## PAGE EXTRACT
Problem: Two children sit on a seesaw. Child A (weight 300 N) sits 2 m from the pivot. Child B (weight 200 N) sits on the other side. Where should Child B sit for the seesaw to be balanced?
For balance, the net torque about the pivot must be zero.
Clockwise torque (Child A): $\tau_A = 300 \times 2 = 600$ Nm
Anti-clockwise torque (Child B): $\tau_B = 200 \times d$
Second condition: $\Sigma \tau = 0$ → Anti-clockwise = Clockwise
$$ 200 \times d = 600 \implies d = \frac{600}{200} = \textbf{3 m} $$
Child B must sit 3 m from the pivot. Notice: the lighter child sits farther from the pivot to produce the same torque. This is a classic exam problem!
Problem: A uniform beam of weight 200 N and length 6 m is supported at both ends (point A and point B). A 600 N load hangs 2 m from end A. Find the reaction forces at A and B.

## TASK DIRECTIONS
Use the physics text on the seesaw and the beam to answer these:
(a) How far from the pivot must Child B sit?
(b) What must the net torque about the pivot be for balance?
(c) How long is the uniform beam, and how much does it weigh?

## MATERIAL PROVIDED
As -9.956 7.101 7.081
As -4.256 7.133 7.07
As -12.786 9.949 7.076
As -7.104 9.953 7.084
As -9.946 12.794 7.091
Al -5.697 2.861 8.477
Al -8.531 5.672 8.505
Al -2.87 5.69 8.5
Al -11.36 8.528 8.503
Al -5.681 8.525 8.509
Al -8.526 11.36 8.51
As -9.976 4.265 9.91
As -12.786 7.124 9.916
As -7.118 7.11 9.919
As -9.953 9.953 9.933
As -4.27 9.98 9.904
As -12.796 12.777 9.919
As -7.119 12.795 9.917
As -15.591 10.012 9.961
As -10.031 15.579 10.004
Al -11.366 5.704 11.34
Al -5.703 5.678 11.334
Al -2.892 8.549 11.346
Al -5.702 11.373 11.334
Al -8.527 8.526 11.357
Al -14.18 8.556 11.375
Al -11.374 11.371 11.368
Al -8.55 14.179 11.379
As -12.806 15.626 12.748
As -9.966 7.133 12.782
As -12.744 9.936 12.81
As -7.132 9.982 12.767
As -9.94 12.748 12.811
As -15.635 12.775 12.76
Al -5.688 8.551 14.143
Al -8.536 5.689 14.168
Al -14.186 11.369 14.182
Al -11.381 14.187 14.173
Al -11.262 8.624 14.293
Al -8.618 11.273 14.28
As -15.547 15.578 15.521
As -12.741 12.746 15.615
As -9.743 9.767 15.813
Al -11.274 11.272 16.938
Al -14.173 14.176 17.004

A periodic cell (Al26As27Ge, net moment 1 μB), relaxed in DD-RSH-CAM:
54
Lattice="-8.5181 0 8.5181 0 8.5181 8.5181 -8.5181 8.5181 0" pbc="T T T"
Al -2.821 2.82 0.03
Al -5.686 2.853 2.835
Al -2.838 5.684 2.848
Al -8.529 11.349 2.846
Al -8.524 5.664 2.863
Al -11.379 8.51 2.87
Al -5.667 8.496 2.85
As -4.249 4.254 4.26
As -7.104 7.099 4.268
As -9.946 9.94 4.268
Al -8.48 2.821 5.698
Al -5.666 5.678 5.675
Al -14.166 8.512 5.658
Al -8.521 8.52 5.686
Al -2.827 8.486 5.694
Al -5.668 11.341 5.688
Al -11.341 11.369 5.696
As -7.085 4.275 7.104
As -9.932 7.091 7.099
As -4.261 7.093 7.117
As -12.764 9.936 7.093
As -7.094 9.934 7.107
As -9.92 12.8 7.113
Al -5.671 2.831 8.503
Al -14.171 5.666 8.508
Al -8.514 5.678 8.527
Al -11.345 8.516 8.515
Al -5.674 8.519 8.535
Al -8.512 11.355 8.523
Al -11.371 14.181 8.539
Ge -8.486 16.97 8.542
As -12.768 7.099 9.931
As -7.084 7.088 9.945
As -9.928 9.933 9.943
As -12.783 12.753 9.946
As -7.102 12.8 9.929
As -9.936 4.267 9.952
As -4.259 9.942 9.958
As -15.591 9.963 9.959
As -10.003 15.591 10.008
Al -8.5 8.512 11.357
Al -11.347 11.343 11.366
Al -14.188 14.182 11.368
As -9.919 7.097 12.778
As -12.761 9.922 12.791
As -7.081 9.935 12.774
As -9.923 12.747 12.804
As -15.607 12.752 12.776
As -12.769 15.601 12.787
Al -17.014 14.184 14.183
Al -11.35 14.179 14.203
As -15.541 15.591 15.548
As -9.924 9.933 15.627
As -12.752 12.748 15.627
Relaxed structures: Co3Sn2S2

In Co3Sn2S2, every S atom was replaced by Se or Te. Each began in the structure of Co3Sn2S2, and the atoms and the lattice relaxed within its symmetry.

Co3Sn2Se2 (R-3m), held on the lattice of Co3Sn2S2, spin-polarized, relaxed in PBEsol (VASP):
{"group": "R-3m", "cell": {"a": 5.289, "c": 12.985}, "sites": [["Co", "9d", 0, 0.5, 0.5], ["Se", "6c", 0, 0, 0.2906], ["Sn", "3a", 0, 0, 0], ["Sn", "3b", 0, 0, 0.5]]}

Relaxed structures: Sc3P2Bi

In Sc3P2Bi, one Sc atom in 18 (3-fold site) was replaced by Ti or Hf. All runs used one cell of 36 atoms, in which the atoms and the lattice relaxed.

Sc3P2Bi (P63/mmc), relaxed in r2SCAN:
{"group": "P6_3/mmc", "cell": {"a": 3.832, "c": 20.0}, "sites": [["Bi", "2b", 0, 0, 0.25], ["P", "4f", "1/3", "2/3", 0.5765], ["Sc", "2a", 0, 0, 0], ["Sc", "4f", "1/3", "2/3", 0.1463]]}

Sc3P2Bi (P63/mmc), relaxed in HSE06:
{"group": "P6_3/mmc", "cell": {"a": 3.824, "c": 19.923}, "sites": [["Bi", "2b", 0, 0, 0.25], ["P", "4f", "1/3", "2/3", 0.0765], ["Sc", "2a", 0, 0, 0], ["Sc", "4f", "1/3", "2/3", 0.6467]]}

Sc3P2Bi (P63/mmc), relaxed in HISS:
{"group": "P6_3/mmc", "cell": {"a": 3.836, "c": 19.79}, "sites": [["Bi", "2b", 0, 0, 0.25], ["P", "4f", "1/3", "2/3", 0.5769], ["Sc", "2a", 0, 0, 0], ["Sc", "4f", "1/3", "2/3", 0.148]]}

Ti substituting for Sc (3-fold site) in Sc3P2Bi (P63/mmc), 1 in 18, relaxed in r2SCAN:
{"group": "P31m", "cell": {"a": 6.62, "c": 19.905}, "sites": [["Bi", "3c", 0, 0.6662, 0.7506], ["Bi", "3c", 0, 0.6744, 0.247], ["P", "1a", 0, 0, 0.5757], ["P", "1a", 0, 0, 0.9254], ["P", "2b", "1/3", "2/3", 0.5757], ["P", "2b", "1/3", "2/3", 0.9254], ["P", "3c", 0, 0.3247, 0.0793], ["P", "3c", 0, 0.3347, 0.4218], ["Sc", "1a", 0, 0, 0.3531], ["Sc", "2b", "1/3", "2/3", 0.1474], ["Sc", "2b", "1/3", "2/3", 0.3511], ["Sc", "3c", 0, 0.3327, 0.8557], ["Sc", "3c", 0, 0.3334, 0.6459], ["Sc", "3c", 0, 0.6648, 0.0022], ["Sc", "3c", 0, 0.6667, 0.4988], ["Ti", "1a", 0, 0, 0.1429]]}

Ti substituting for Sc (3-fold site) in Sc3P2Bi (P63/mmc), 1 in 18, relaxed in PBEsol:
{"group": "P31m", "cell": {"a": 6.49, "c": 19.975}, "sites": [["Bi", "3c", 0, 0.324, 0.753], ["Bi", "3c", 0, 0.3334, 0.2493], ["P", "1a", 0, 0, 0.0728], ["P", "1a", 0, 0, 0.4257], ["P", "2b", "1/3", "2/3", 0.0732], ["P", "2b", "1/3", "2/3", 0.4257], ["P", "3c", 0, 0.665, 0.5773], ["P", "3c", 0, 0.6741, 0.9218], ["Sc", "1a", 0, 0, 0.6447], ["Sc", "2b", "1/3", "2/3", 0.6469], ["Sc", "2b", "1/3", "2/3", 0.8547], ["Sc", "3c", 0, 0.333, 0.5016], ["Sc", "3c", 0, 0.3356, 0.9974], ["Sc", "3c", 0, 0.6665, 0.3571], ["Sc", "3c", 0, 0.6673, 0.1412], ["Ti", "1a", 0, 0, 0.8596]]}

Ti substituting for Sc (3-fold site) in Sc3P2Bi (P63/mmc), 1 in 18, relaxed in HSE06:
{"group": "P31m", "cell": {"a": 6.606, "c": 19.81}, "sites": [["Bi", "3c", 0, 0.6669, 0.2493], ["Bi", "3c", 0, 0.6749, 0.7533], ["P", "1a", 0, 0, 0.0744], ["P", "1a", 0, 0, 0.4244], ["P", "2b", "1/3", "2/3", 0.0743], ["P", "2b", "1/3", "2/3", 0.4244], ["P", "3c", 0, 0.3237, 0.9204], ["P", "3c", 0, 0.3349, 0.5785], ["Sc", "1a", 0, 0, 0.6475], ["Sc", "2b", "1/3", "2/3", 0.6498], ["Sc", "2b", "1/3", "2/3", 0.8522], ["Sc", "3c", 0, 0.3327, 0.1445], ["Sc", "3c", 0, 0.3335, 0.3537], ["Sc", "3c", 0, 0.6648, 0.9976], ["Sc", "3c", 0, 0.6667, 0.5014], ["Ti", "1a", 0, 0, 0.8562]]}

Ti substituting for Sc (3-fold site) in Sc3P2Bi (P63/mmc), 1 in 18, relaxed in HISS:
{"group": "P31m", "cell": {"a": 6.627, "c": 19.665}, "sites": [["Bi", "3c", 0, 0.6663, 0.2493], ["Bi", "3c", 0, 0.6753, 0.7535], ["P", "1a", 0, 0, 0.0748], ["P", "1a", 0, 0, 0.4241], ["P", "2b", "1/3", "2/3", 0.0746], ["P", "2b", "1/3", "2/3", 0.424], ["P", "3c", 0, 0.3231, 0.9197], ["P", "3c", 0, 0.3349, 0.5791], ["Sc", "1a", 0, 0, 0.6489], ["Sc", "2b", "1/3", "2/3", 0.6513], ["Sc", "2b", "1/3", "2/3", 0.8508], ["Sc", "3c", 0, 0.3327, 0.1459], ["Sc", "3c", 0, 0.3334, 0.3525], ["Sc", "3c", 0, 0.6655, 0.9976], ["Sc", "3c", 0, 0.6666, 0.5015], ["Ti", "1a", 0, 0, 0.8537]]}

Hf substituting for Sc (3-fold site) in Sc3P2Bi (P63/mmc), 1 in 18, relaxed in r2SCAN:
{"group": "P31m", "cell": {"a": 6.64, "c": 19.93}, "sites": [["Bi", "3c", 0, 0.333, 0.2492], ["Bi", "3c", 0, 0.3336, 0.7502], ["Hf", "1a", 0, 0, 0.1449], ["P", "1a", 0, 0, 0.576], ["P", "1a", 0, 0, 0.9242], ["P", "2b", "1/3", "2/3", 0.5761], ["P", "2b", "1/3", "2/3", 0.9244], ["P", "3c", 0, 0.6665, 0.4226], ["P", "3c", 0, 0.67, 0.0775], ["Sc", "1a", 0, 0, 0.3529], ["Sc", "2b", "1/3", "2/3", 0.1472], ["Sc", "2b", "1/3", "2/3", 0.3529], ["Sc", "3c", 0, 0.3333, 0.4994], ["Sc", "3c", 0, 0.3344, 0.0005], ["Sc", "3c", 0, 0.6667, 0.646], ["Sc", "3c", 0, 0.6671, 0.8548]]}

Hf substituting for Sc (3-fold site) in Sc3P2Bi (P63/mmc), 1 in 18, relaxed in PBEsol:
{"group": "P31m", "cell": {"a": 6.512, "c": 19.987}, "sites": [["Bi", "3c", 0, 0.6667, 0.2498], ["Bi", "3c", 0, 0.667, 0.7507], ["Hf", "1a", 0, 0, 0.8571], ["P", "1a", 0, 0, 0.0744], ["P", "1a", 0, 0, 0.4253], ["P", "2b", "1/3", "2/3", 0.0743], ["P", "2b", "1/3", "2/3", 0.4253], ["P", "3c", 0, 0.3318, 0.9237], ["P", "3c", 0, 0.3335, 0.5765], ["Sc", "1a", 0, 0, 0.6451], ["Sc", "2b", "1/3", "2/3", 0.6451], ["Sc", "2b", "1/3", "2/3", 0.8548], ["Sc", "3c", 0, 0.3332, 0.1422], ["Sc", "3c", 0, 0.3334, 0.3569], ["Sc", "3c", 0, 0.6659, 0.999], ["Sc", "3c", 0, 0.6667, 0.501]]}

Hf substituting for Sc (3-fold site) in Sc3P2Bi (P63/mmc), 1 in 18, relaxed in HSE06:
{"group": "P31m", "cell": {"a": 6.626, "c": 19.851}, "sites": [["Bi", "3c", 0, 0.6663, 0.2492], ["Bi", "3c", 0, 0.6667, 0.7503], ["Hf", "1a", 0, 0, 0.1455], ["P", "1a", 0, 0, 0.5761], ["P", "1a", 0, 0, 0.9242], ["P", "2b", "1/3", "2/3", 0.5761], ["P", "2b", "1/3", "2/3", 0.9244], ["P", "3c", 0, 0.3306, 0.0774], ["P", "3c", 0, 0.3334, 0.4225], ["Sc", "1a", 0, 0, 0.3522], ["Sc", "2b", "1/3", "2/3", 0.1474], ["Sc", "2b", "1/3", "2/3", 0.3525], ["Sc", "3c", 0, 0.333, 0.8545], ["Sc", "3c", 0, 0.3334, 0.6465], ["Sc", "3c", 0, 0.6659, 0.0006], ["Sc", "3c", 0, 0.6666, 0.4995]]}

Hf substituting for Sc (3-fold site) in Sc3P2Bi (P63/mmc), 1 in 18, relaxed in HISS:
{"group": "P31m", "cell": {"a": 6.647, "c": 19.704}, "sites": [["Bi", "3c", 0, 0.666, 0.7509], ["Bi", "3c", 0, 0.668, 0.2497], ["Hf", "1a", 0, 0, 0.8529], ["P", "1a", 0, 0, 0.0762], ["P", "1a", 0, 0, 0.4236], ["P", "2b", "1/3", "2/3", 0.0758], ["P", "2b", "1/3", "2/3", 0.4237], ["P", "3c", 0, 0.3301, 0.9219], ["P", "3c", 0, 0.3333, 0.578], ["Sc", "1a", 0, 0, 0.6494], ["Sc", "2b", "1/3", "2/3", 0.649], ["Sc", "2b", "1/3", "2/3", 0.851], ["Sc", "3c", 0, 0.3333, 0.1468], ["Sc", "3c", 0, 0.3336, 0.3523], ["Sc", "3c", 0, 0.6662, 0.9993], ["Sc", "3c", 0, 0.6667, 0.5007]]}

Relaxed structures: SiSn

The amount of Ga in SiSn was varied, by putting it in place of one Sn atom (next to 4 Si) in cells of 32, 16 and 8 atoms. In each cell the atoms and the lattice relaxed.

SiSn (Cm), relaxed in r2SCAN (our DFT code):
{"group": "Cm", "cell": {"a": 14.17, "b": 4.228, "c": 7.351, "beta": 99.83}, "sites": [["Si", "2a", 0.066, 0.5, 0.2023], ["Si", "2a", 0.0668, 0, 0.6736], ["Si", "2a", 0.1127, 0, 0.3722], ["Si", "2a", 0.3164, 0.5, 0.9387], ["Sn", "2a", 0.1292, 0.5, 0.8748], ["Sn", "2a", 0.298, 0, 0.4331], ["Sn", "2a", 0.3797, 0, 0.1182], ["Sn", "2a", 0.3813, 0.5, 0.6372]]}

SiSn (Cm), relaxed in LAK (VASP):
{"group": "Cm", "cell": {"a": 14.378, "b": 4.281, "c": 7.454, "beta": 99.8}, "sites": [["Si", "2a", 0.1831, 0, 0.0618], ["Si", "2a", 0.3875, 0.5, 0.6266], ["Si", "2a", 0.4332, 0.5, 0.3276], ["Si", "2a", 0.4343, 0, 0.7963], ["Sn", "2a", 0.1187, 0, 0.363], ["Sn", "2a", 0.1205, 0.5, 0.8823], ["Sn", "2a", 0.2023, 0.5, 0.567], ["Sn", "2a", 0.3704, 0, 0.1255]]}

SiSn (Cm), relaxed in LDA (CP2K):
{"group": "Cm", "cell": {"a": 13.915, "b": 4.163, "c": 7.224, "beta": 99.9}, "sites": [["Si", "2a", 0.1838, 0, 0.0612], ["Si", "2a", 0.3867, 0.5, 0.6282], ["Si", "2a", 0.4334, 0.5, 0.3254], ["Si", "2a", 0.4339, 0, 0.7983], ["Sn", "2a", 0.1195, 0, 0.3639], ["Sn", "2a", 0.1206, 0.5, 0.8813], ["Sn", "2a", 0.2008, 0.5, 0.5665], ["Sn", "2a", 0.3712, 0, 0.1252]]}

Ga substituting for Sn (next to 4 Si) in SiSn (Cm), 6.25% Ga, relaxed in r2SCAN (our DFT code):
32
Lattice="-7.0988 -6.2482 -0.0128 -5.8572 2.0837 -7.2381 1.2307 -8.3206 -7.2153" pbc="T T T"
Sn -6.607 -8.35 -13.548
Si -5.973 -6.247 -12.088
Sn -10.499 -8.333 -11.861
Sn -3.387 -6.24 -11.898
Sn -9.541 -6.232 -10.35
Sn -9.548 -10.425 -10.33
Sn -2.451 -8.321 -10.344
Si -6.987 -10.415 -9.953
Si -6.991 -6.214 -9.901
Si -6.545 -12.494 -8.695
Si -6.56 -8.327 -8.698
Si -6.623 -4.159 -8.572
Sn -4.03 -8.32 -8.085
Sn -11.103 -6.211 -8.077
Sn -4.065 -4.156 -8.083
Si -3.317 -10.412 -6.789
Si -3.322 -6.232 -6.773
Si -10.255 -4.163 -6.776
Si -3.312 -2.077 -6.784
Sn -7.844 -8.295 -6.322
Sn -0.752 -6.242 -6.322
Ga -7.843 -4.163 -6.34
Si -7.26 -2.201 -4.951
Si -7.22 -10.402 -4.859
Si -7.256 -6.125 -4.948
Sn -4.685 -6.235 -4.631
Sn -4.688 -2.084 -4.648
Sn -3.673 -4.149 -3.12
Si -8.224 -6.244 -2.74
Si -1.128 -4.179 -2.657
Si -0.678 -2.071 -1.459
Sn -5.243 -4.207 -0.852

Ga substituting for Sn (next to 4 Si) in SiSn (Cm), 6.25% Ga, relaxed in PBEsol (our DFT code):
32
Lattice="-7.0802 -6.2223 -0.0155 -5.8448 2.0752 -7.21 1.2235 -8.2847 -7.183" pbc="T T T"
Sn -6.596 -8.315 -13.491
Si -5.966 -6.22 -12.038
Sn -3.387 -6.212 -11.854
Sn -10.478 -8.3 -11.816
Sn -9.521 -10.384 -10.289
Sn -2.444 -8.283 -10.3
Sn -9.514 -6.206 -10.31
Si -6.969 -10.37 -9.908
Si -6.974 -6.186 -9.856
Si -6.535 -12.441 -8.659
Si -6.552 -8.291 -8.661
Si -6.615 -4.141 -8.535
Sn -4.028 -8.283 -8.053
Sn -4.063 -4.138 -8.052
Sn -11.082 -6.184 -8.048
Si -3.309 -10.369 -6.765
Si -10.222 -4.145 -6.755
Si -3.303 -2.067 -6.758
Si -3.315 -6.204 -6.745
Sn -7.825 -8.26 -6.295
Sn -0.753 -6.215 -6.295
Ga -7.822 -4.146 -6.319
Si -7.243 -6.095 -4.93
Si -7.247 -2.196 -4.934
Si -7.205 -10.359 -4.839
Sn -4.68 -6.209 -4.611
Sn -4.684 -2.071 -4.631
Sn -3.658 -4.128 -3.111
Si -8.2 -6.219 -2.728
Si -1.122 -4.163 -2.64
Si -0.68 -2.062 -1.451
Sn -5.234 -4.192 -0.855

Ga substituting for Sn (next to 4 Si) in SiSn (Cm), 6.25% Ga, relaxed in LDA (CP2K):
32
Lattice="-6.9671 -6.1637 -0.0092 -5.7457 2.0562 -7.1099 1.2145 -8.2117 -7.0936" pbc="T T T"
Sn -6.471 -8.24 -13.309
Si -5.852 -6.165 -11.887
Sn -3.307 -6.158 -11.681
Sn -10.286 -8.221 -11.643
Sn -9.38 -10.285 -10.159
Sn -2.415 -8.21 -10.172
Sn -9.375 -6.151 -10.173
Si -6.859 -10.274 -9.777
Si -6.864 -6.131 -9.728
Si -6.42 -12.327 -8.539
Si -6.434 -8.215 -8.539
Si -6.493 -4.104 -8.42
Sn -3.941 -8.21 -7.948
Sn -10.888 -6.129 -7.936
Sn -3.974 -4.101 -7.947
Si -3.248 -10.275 -6.674
Si -3.254 -6.149 -6.657
Si -10.064 -4.106 -6.658
Si -3.245 -2.049 -6.667
Sn -7.69 -8.185 -6.207
Sn -0.729 -6.16 -6.213
Ga -7.686 -4.108 -6.23
Si -7.114 -6.046 -4.864
Si -7.117 -2.168 -4.867
Si -7.078 -10.263 -4.783
Sn -4.586 -2.054 -4.553
Sn -4.583 -6.155 -4.538
Sn -3.621 -4.095 -3.071
Si -8.079 -6.162 -2.685
Si -1.114 -4.126 -2.612
Si -0.668 -2.046 -1.427
Sn -5.14 -4.148 -0.838

Ga substituting for Sn (next to 4 Si) in SiSn (Cm), 12.5% Ga, relaxed in r2SCAN (our DFT code):
16
Lattice="7.0923 2.0565 0.0232 -0.0022 8.2375 0.0005 -1.2303 4.1189 7.1829" pbc="T T T"
Si 2.56 4.124 0.449
Si 2.711 8.229 0.477
Sn 5.122 4.119 0.934
Ga 5.124 8.235 0.904
Si 5.694 6.283 2.309
Si 5.694 10.19 2.301
Sn 1.178 8.238 2.515
Sn 1.17 4.114 2.578
Sn 2.198 6.2 4.108
Sn 2.19 10.273 4.126
Si 4.749 6.162 4.522
Si 4.757 10.308 4.523
Si 5.166 8.231 5.759
Si 5.103 12.359 5.855
Sn 0.604 6.143 6.363
Sn 0.564 10.33 6.363

Ga substituting for Sn (next to 4 Si) in SiSn (Cm), 12.5% Ga, relaxed in PBEsol (our DFT code):
16
Lattice="7.0761 2.048 0.0264 -0.0015 8.201 0.0007 -1.2238 4.1007 7.1468" pbc="T T T"
Si 2.559 4.107 0.446
Si 2.717 8.191 0.473
Sn 5.112 4.103 0.936
Ga 5.118 8.197 0.899
Si 5.682 6.26 2.299
Si 5.676 10.141 2.29
Sn 1.17 8.206 2.495
Sn 1.167 4.094 2.57
Sn 2.2 6.18 4.086
Sn 2.195 10.222 4.11
Si 4.745 6.134 4.504
Si 4.755 10.264 4.506
Si 5.153 8.195 5.736
Si 5.088 12.304 5.83
Sn 0.6 6.114 6.332
Sn 0.557 10.287 6.331

Ga substituting for Sn (next to 4 Si) in SiSn (Cm), 12.5% Ga, relaxed in LDA (CP2K):
16
Lattice="6.9597 2.032 0.0171 -0.002 8.1388 0.0006 -1.213 4.0697 7.0656" pbc="T T T"
Si 2.512 4.075 0.437
Si 2.654 8.131 0.465
Sn 5.031 4.07 0.92
Ga 5.034 8.135 0.881
Si 5.591 6.206 2.261
Si 5.588 10.069 2.254
Sn 1.16 4.065 2.546
Sn 1.165 8.141 2.489
Sn 2.136 6.124 4.031
Sn 2.128 10.152 4.048
Si 4.649 6.086 4.445
Si 4.656 10.187 4.446
Si 5.062 8.133 5.666
Si 5.003 12.21 5.757
Sn 0.595 6.071 6.253
Sn 0.557 10.205 6.252

Ga substituting for Sn (next to 4 Si) in SiSn (Cm), 25% Ga, relaxed in r2SCAN (our DFT code):
8
Lattice="0.0003 4.0407 0.0002 -1.2077 -0.0003 7.1039 7.079 -2.0208 0.0416" pbc="T T T"
Si 2.732 0 0.477
Ga 5.138 0 0.922
Si 5.646 2.02 2.237
Sn 1.131 0 2.471
Sn 2.224 2.02 4.101
Si 4.788 2.02 4.485
Si 5.1 -0.001 5.806
Sn 0.568 2.02 6.328

Ga substituting for Sn (next to 4 Si) in SiSn (Cm), 25% Ga, relaxed in PBEsol (our DFT code):
8
Lattice="0.0003 4.0251 0.0002 -1.2004 -0.0003 7.0615 7.061 -2.013 0.0455" pbc="T T T"
Si 2.74 0 0.472
Ga 5.135 0 0.925
Si 5.625 2.012 2.22
Sn 1.125 0 2.453
Sn 2.226 2.012 4.081
Si 4.787 2.012 4.462
Si 5.079 -0.001 5.777
Sn 0.557 2.012 6.296

Ga substituting for Sn (next to 4 Si) in SiSn (Cm), 25% Ga, relaxed in LAK (VASP):
8
Lattice="0.0003 4.082 0.0002 -1.2202 -0.0003 7.2293 7.1918 -2.0415 0.0491" pbc="T T T"
Si 2.756 0 0.489
Ga 5.216 0 0.934
Si 5.742 2.04 2.308
Sn 1.149 0 2.509
Sn 2.271 2.041 4.188
Si 4.87 2.04 4.566
Si 5.201 -0.001 5.893
Sn 0.584 2.041 6.444

Ga substituting for Sn (next to 4 Si) in SiSn (Cm), 25% Ga, relaxed in LDA (CP2K):
8
Lattice="0.0003 3.9903 0.0002 -1.1908 -0.0003 7.013 6.9495 -1.9956 0.0359" pbc="T T T"
Si 2.672 0 0.469
Ga 5.048 0 0.901
Si 5.547 1.995 2.205
Sn 1.126 0 2.457
Sn 2.162 1.995 4.041
Si 4.69 1.995 4.422
Si 5.001 -0.001 5.728
Sn 0.563 1.995 6.237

## RESPONSE
(a) 3 m
(b) Zero
(c) It is 6 m long and weighs 200 N.